There is a vast difference between remakes, reboots and stand-alone sequels. When Sony had announced in 2015 that another "Jumanji" movie was coming to theaters, a lot of people had assumed it was a remake without any detail regarding the newly-announced project. The Joe Johnston-directed movie from 1995, based on the Chris Van Allsburg children’s book of the same, has a strong appreciation from kids born in the ‘90s and admirers of the late Robin Williams. While I can’t say I don’t enjoy "Jumanji" from a fun family movie standpoint, it doesn’t click with my childhood like other Robin Williams movies. I definitely wasn’t fond of another "Jumanji" movie being made, it had my curiosity for sure.
With "Jumanji: Welcome to the Jungle" set twenty years after it’s predecessor, four high school students are sent to detention and stumble across "Jumanji", but in the form of an old-school video game. Upon selecting the in-game characters, the students get transported into Jumanji and discover themselves in the bodies of their chosen avatars: Dr.

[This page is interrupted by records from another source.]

Simulation summary

According to r²SCAN on r²SCAN+rVV10 geometries, the reaction Si-O + NH3 → Si-NH2 + H-O of one molecule with one Si-O bond in amorphous SiO2 containing one OH for every six silicon atoms (simulated as Si36O75H6) (one site picked for a low-lying product, d(Si–O) = 1.62 Å, ∠Si–O–Si = 152°, attacked Si bound to 4 O, leaving O to 2 Si) (remark: barely checked against measurements; the glass is a bond-switching model; probably about 0.2 eV too low, to judge by coupled cluster on molecules) has a transition-state energy (relative to the free gas and the empty glass) of 0.91 eV and an activation barrier (from the molecule's lowest state beside the bond) of 1.50 eV.
At the RPBE on rescaled r²SCAN geometries level, C at a vacancy trap on the Al sublattice of RhAl in Pm-3m (C coordinated by 1 Al and 4 Rh) (remark: not checked against measurements) shows a binding energy of interstitial C to the vacancy (positive if they attract, without zero-point energy) of 0.38 eV and a binding energy of interstitial C to the vacancy (positive if they attract, with zero-point energy from r2SCAN) of 0.41 eV.
According to rev-vdW-DF2//r²SCAN+rVV10, a neutral Sn atom on Si's site in H-covered Si(001)-2×1 (2.36 nm² cell) (remark: r2SCAN+rVV10 missed its lab check) has a segregation energy from the ninth atomic layer to the sixth atomic layer (negative if favourable) of -0.02 eV.
At the r²SCAN + Landauer transport level, the asymmetric 48.2° grain boundary (5 -7 1)/(-1 -1 1) (Σ15) in CsCl-type IrAl (remark: this method missed its lab check on pure metals' clean boundaries; may not be converged) shows a specific resistance of 8.04 fΩ m², a mean electron reflection probability (incident from the (5 -7 1) grain) of 72.0 %, a mean electron reflection probability (incident from the (-1 -1 1) grain) of 70.6 % and a Landauer conductance per area of 0.08868 ×10¹⁵ S/m².
At the HSE06 on r²SCAN+rVV10 geometries level, Bernal-stacked bilayer BN in the parallel Ab Bc configuration (-4% equibiaxial strain, bottom-up stacking notation, uppercase anions) (remark: not checked against measurements; the conduction edge is a shallow state that may depend on the vacuum's width) shows a conduction band minimum relative to the vacuum above (at Γ) of -0.733 eV, a share of the conduction band minimum on layer 1 from the bottom of 44 % and a share of the conduction band minimum on layer 2 from the bottom of 56 %.
According to PBE0-D3(BJ), the gas-phase reaction B(NEt2)3 + HF → BF(NEt2)2 + HNEt2 (remark: not checked against measurements; the barrier from the reactants' complex may be much higher) has an activation enthalpy at 298 K (one step, from separated reactants) of 40.4 kJ/mol and an activation entropy at 298 K and 1 bar (one step, from separated reactants) of -141 J/(mol K).
According to PBEsol ΔSCF on r²SCAN+rVV10 geometries, an O atom (bonded to C and Al, and to Al of the surface) of intact adsorbed AlMe2(OiPr) on clean α-Al2O3(0001) surface (surface coverage 0.73 nm⁻²) (remark: not checked against measurements; at best metastable, as a reacted form is lower) has a core-level O 1s binding-energy shift (relative to O bonded to C and Al in gaseous AlMe2(OiPr)) of 0.60 eV.
At the PBEsol level, vanadium (V, which isn't a vacancy) on Al's site in Al in Fm-3m (remark: this method missed its lab check) shows an isotropic principal value of the elastic dipole (positive if it expands the crystal) of -3.2 eV.
At the r2SCAN level, slip by 1/2[1-10] on (111) in Si in Fd-3m (in the shuffle set) (remark: not checked against measurements) shows a unstable stacking fault energy (relaxed only along the normal) of 1842 mJ/m², a fraction of the slip at the energy's maximum (relaxed only along the normal) of 0.5 and a greatest restoring stress (relaxed only along the normal) of 16.52 GPa.
According to rev-vdW-DF2, atomic N adsorbed on Si-terminated tetragonal MoSi2(112) precovered with 9.7 N per nm² (supercell area of 1.24 nm²) (remark: the surface itself rearranges; the layer rearranges into a lower form than its reference; the layer has a lower arrangement that the search missed; may include a further rebuilding of the surface) has a shortest bond from adsorbate N to surface Si of 1.69 Å and a shortest bond from adsorbate N to surface Mo of 2.29 Å.
At the ωB97X-D3(BJ) level, gaseous AsHF2 (name: difluoroarsine) shows a harmonic wavenumber (mode 1 of 6 in ascending order) of 267 cm-1, a harmonic wavenumber (mode 2 of 6 in ascending order) of 689 cm-1, a harmonic wavenumber (mode 3 of 6 in ascending order) of 714 cm-1, a harmonic wavenumber (mode 4 of 6 in ascending order) of 832 cm-1, a harmonic wavenumber (mode 5 of 6 in ascending order) of 867 cm-1 and a harmonic wavenumber (mode 6 of 6 in ascending order) of 2192 cm-1.
At the PBEsol ΔSCF on r²SCAN+rVV10 geometries level, a Cl atom (bonded to Ge of the surface) of reacted SiH2Cl2 (split into ClH2Si (on Ge) and Cl (on Ge)) on bare Ge(100), with buckled dimers (p(2×2)) (coverage 0.78 per nm²) (remark: its lab check passed, but had no case like this; other products may be lower) shows a core-level Cl 2p3/2 binding energy (from the vacuum level of the adsorbate-free surface, calibrated to one measured line) of 203.10 eV.
According to HSE06-D3(BJ)//r²SCAN+rVV10 with a ωB97M-V cluster correction, the etch step (*N)2(*NH)SiF + HF(g) → (*N)2SiF2···*NH2 (HF adding across the Si-N back bond (to *NH), with a neighbouring group of the surface as the proton's relay) on β-Si3N4(0001) with OH and NH coverages of 6.0 and 6.0 nm⁻² (cell area 1.50 nm²) (remark: not checked against measurements; the surface is metastable, as it has a lower form) has an adsorption energy before reaction (negative if bound) of -0.51 eV and a reaction energy (from the separated reactants to the product) of 0.30 eV.
At the rev-vdW-DF2 level, the surface reaction CHCO_ads → CH_ads + CO_ads over W(110) (remark: this method missed its lab check) shows an activation barrier from the adsorbed reactant of 0.82 eV.
According to ωB97M-V//ωB97X-D3(BJ), gaseous AlMe2(CH2Ph) (name: (benzyl)dimethylaluminium) (remark: not checked against measurements) has an adiabatic electron affinity of 0.09 eV and an anion vertical detachment energy of 0.82 eV.
According to scalar-relativistic PBE0, the isolated neutral O–As diatomic system (lowest-lying state found, measured from the free-atom dissociation limit) (remark: not checked against measurements) has an interaction energy (0.45 Å apart) of 732.7 eV, an interaction energy (0.5 Å apart) of 535.3 eV, an interaction energy (0.6 Å apart) of 304.1 eV, an interaction energy (0.7 Å apart) of 182.6 eV, an interaction energy (0.8 Å apart) of 109.8 eV and an interaction energy (0.9 Å apart) of 62.58 eV.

Smolder Bravestone (Dwayne Johnson), Professor Shelly Oberon (Jack Black), Mouse Finbar (Kevin Hart) and Ruby Roundhouse (Karen Gillan) - and must complete each level in order to get out of the game safely.
A lot of audience members are going to groan and moan, prior to seeing this newest "Jumanji" because of the nostalgic factor they have towards the original. The marketing for this was an absolute joke, but I love everyone in the cast and I was hopeful regarding that situation.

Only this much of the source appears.